As the beginning of the dark season, Oíche Shamhna (literally ‘November Night’), or Halloween, celebrated at sundown on the 31st of October, has long stood out in popular tradition as a time particularly associated with the spirits of the otherworld, and individuals out travelling the road at this time were considered liable to meet with the fairies, the dead or the púca (the mischievous phantom horse that would abduct wayfarers, taking them on terrifying rides across the countryside by night).
Regarding Halloween night, an 1870 AD publication titled Irish Folk Lore relates that, ‘the dark and sullen Phooka is then particularly mischievous and many mortals are abducted to fairy land’. However, help is at hand, and we are told that, should we meet with the fairies on this night, those who have been abducted away to the otherworld by them can be returned to us by our throwing the dust from under our feet at their group; sage advice, though indiscriminately throwing dust at groups of passers-by is not advised on this, or any, particular evening.
It was customary on Halloween for bands of youths to group together and call to houses in the locality. In the more southerly portion of Wicklow, these groups were known as the ‘Vizards’, or ‘Juggies’. They travelled in disguise, wearing masks, old clothes or rags, and on calling upon a house the frightening troupe would enter, playing music on whistles and melodeons, and dancing, while entreating the occupants of the house to ‘help the Halloween party’. In Kilpeddar, in east Wicklow, it was customary for those present to throw up pennies, apples and nuts for the group after they had finished their music and dancing, and each would have to rush to compete to see who could gather the greatest spoils, before traipsing off to the next house. In other instances a sliced brack was given to them, and the individual who found the ring hidden in the cake was fated next to marry.
After supper, a great many games were played. The most common perhaps being ‘bobbing’ or ‘ducking’ for apples or coins in a basin of water, where a boy or girl would attempt to retrieve either coin or apple from the water filled basin with their hands behind their backs. Similar impossible tasks involved the biting of an apple which was hanging from a string, without the use of your hands. This might seem bad enough, but a more sinister version of the same tradition was practiced in Dunlavin in west Wicklow, where an apple, along with a bar of soap, were both suspended from the ceiling before being sent spinning around together; the unfortunate contestant hoping to bite apple, and avoid soap.
Games were also played that aimed to show what the future held in store. One common game recorded in Baltinglass in west Wicklow began by the placing of three saucers on the table; one contained clay, one water, and another, a ring. The table being set, a blindfolded individual, was spun around several times, and would hold their hand out over one of the three saucers. If their hand lay over the clay, it meant death within the coming year.
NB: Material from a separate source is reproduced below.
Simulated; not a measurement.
{"series": "As on In's site in ordered InGaZnO4, at each charge, as a scatterer of heat", "what_changes": "the charge", "about": "These values are gathered from the members' own records, and the series may have further members that aren't given here. A pair of members is compared in the methods that have both. The methods disagree on it if two put it in opposite orders, each by more than any stated margin, and it's otherwise too close to tell if one is within that margin. Signs are counted likewise. A percentage is null where the mean size is within the margin. Agreement between methods doesn't show that they're right.", "quantities": [{"quantity": "the thermal resistivity that 1e20 defects per cm³ add at 300 K, in m K/kW", "methods_and_checks": ["Each value is from VASP's force constants in that method, our T-matrix for one defect, and phono3py's Boltzmann equation. HSE06 and PBEsol take part of their force constants from r²SCAN, so the three aren't independent. Scattering by free carriers is left out, and for dopants that give them the measured added resistivity is typically four times r²SCAN's. For other impurities r²SCAN's is typically off by a factor of 1.6, either way. Both missed our pass mark of 1.5. Defects nearly always lower the conductivity, so the tally of signs says little here."], "members": [{"member": "a charge of +2", "r²SCAN": 6.36, "HSE06": 6.66, "PBEsol": 6.71}, {"member": "a charge of 0", "r²SCAN": 7.83, "HSE06": 7.62, "PBEsol": 8.99}], "agreement": {"all methods": {"on_each_member's_sign": {"agree": 2, "disagree": 0}, "on_each_pair's_order": {"agree": 1, "disagree": 0}}, "HSE06 against r²SCAN": {"on_each_member's_sign": {"agree": 2, "disagree": 0}, "on_each_pair's_order": {"agree": 1, "disagree": 0}, "mean_difference": 0.045, "mean_absolute_difference_as_percent_of_the_mean_size": 3.6, "mean_absolute_difference_in_changes_between_members_as_percent_of_their_mean_size": 34.7}, "PBEsol against r²SCAN": {"on_each_member's_sign": {"agree": 2, "disagree": 0}, "on_each_pair's_order": {"agree": 1, "disagree": 0}, "mean_difference": 0.755, "mean_absolute_difference_as_percent_of_the_mean_size": 10.6, "mean_absolute_difference_in_changes_between_members_as_percent_of_their_mean_size": 55.1}}}, {"quantity": "the fall in the conductivity, as a mean over directions, at 300 K with 1e20 defects per cm³, in per cent", "methods_and_checks": ["Each value is from VASP's force constants in that method, our T-matrix for one defect, and phono3py's Boltzmann equation. HSE06 and PBEsol take part of their force constants from r²SCAN, so the three aren't independent. Scattering by free carriers is left out, and for dopants that give them the measured added resistivity is typically four times r²SCAN's. For other impurities r²SCAN's is typically off by a factor of 1.6, either way. Both missed our pass mark of 1.5. Defects nearly always lower the conductivity, so the tally of signs says little here."], "members": [{"member": "a charge of +2", "r²SCAN": 13.6, "HSE06": 14.5, "PBEsol": 13.5}, {"member": "a charge of 0", "r²SCAN": 16.2, "HSE06": 16.2, "PBEsol": 17.3}], "agreement": {"margin": 1.0, "all methods": {"on_each_member's_sign": {"agree": 2, "disagree": 0}, "on_each_pair's_order": {"agree": 1, "disagree": 0}}, "HSE06 against r²SCAN": {"on_each_member's_sign": {"agree": 2, "disagree": 0}, "on_each_pair's_order": {"agree": 1, "disagree": 0}, "mean_difference": 0.45, "mean_absolute_difference_as_percent_of_the_mean_size": 3.0, "mean_absolute_difference_in_changes_between_members_as_percent_of_their_mean_size": 34.6}, "PBEsol against r²SCAN": {"on_each_member's_sign": {"agree": 2, "disagree": 0}, "on_each_pair's_order": {"agree": 1, "disagree": 0}, "mean_difference": 0.5, "mean_absolute_difference_as_percent_of_the_mean_size": 4.0, "mean_absolute_difference_in_changes_between_members_as_percent_of_their_mean_size": 46.2}}}, {"quantity": "the guest's mean stiffness against being moved alone, as a change in per cent from that of the atom that it replaces", "methods_and_checks": ["Each value is from VASP's force constants in that method, our T-matrix for one defect, and phono3py's Boltzmann equation. HSE06 and PBEsol take part of their force constants from r²SCAN, so the three aren't independent. Scattering by free carriers is left out, and for dopants that give them the measured added resistivity is typically four times r²SCAN's. For other impurities r²SCAN's is typically off by a factor of 1.6, either way. Both missed our pass mark of 1.5."], "members": [{"member": "a charge of +2", "r²SCAN": 62.0, "HSE06": 75.0, "PBEsol": 63.0}, {"member": "a charge of 0", "r²SCAN": -18.0, "HSE06": -3.0, "PBEsol": -33.0}], "agreement": {"margin": 2.0, "all methods": {"on_each_member's_sign": {"agree": 2, "disagree": 0}, "on_each_pair's_order": {"agree": 1, "disagree": 0}}, "HSE06 against r²SCAN": {"on_each_member's_sign": {"agree": 2, "disagree": 0}, "on_each_pair's_order": {"agree": 1, "disagree": 0}, "mean_difference": 14.0, "mean_absolute_difference_as_percent_of_the_mean_size": 35.0, "mean_absolute_difference_in_changes_between_members_as_percent_of_their_mean_size": 2.5}, "PBEsol against r²SCAN": {"on_each_member's_sign": {"agree": 2, "disagree": 0}, "on_each_pair's_order": {"agree": 1, "disagree": 0}, "mean_difference": -7.0, "mean_absolute_difference_as_percent_of_the_mean_size": 20.0, "mean_absolute_difference_in_changes_between_members_as_percent_of_their_mean_size": 20.0}}}]}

The saucer containing water meant that the individual would travel abroad, and, should their hand hover over the ring, the settled life lay ahead, for they would be married within the coming year.
Many popular customs practised at this time relate to marriage and betrothal. For example, in Blessington in north Wicklow, it was believed that the girl, who ate an apple alone before a mirror at midnight while holding a lighted candle in her hand, would see her future husband peeping over her shoulder through the darkness. An apple peeled in one go and let fall on the floor would also reveal the initials of a future spouse.
After supper was had, and all the games were played, it was customary at this time to set a feast at the table, in the belief that the ancestral dead or the fairies, who were particularly active at this time, would visit the house after the family had retired to bed. The hearth was cleaned, the kitchen swept, and food and drink placed on the table, and supernatural visitors could be heard moving the furniture and plates about.
For those daring enough to venture out of the house at this time, music and revelry were often heard coming from the raths and fairy forts of the locality. We are also told that outside the local church at midnight, a voice could be heard reciting the names of those in the parish fated to die in the coming year. If no voice was heard, then, happily, there would be no deaths that year.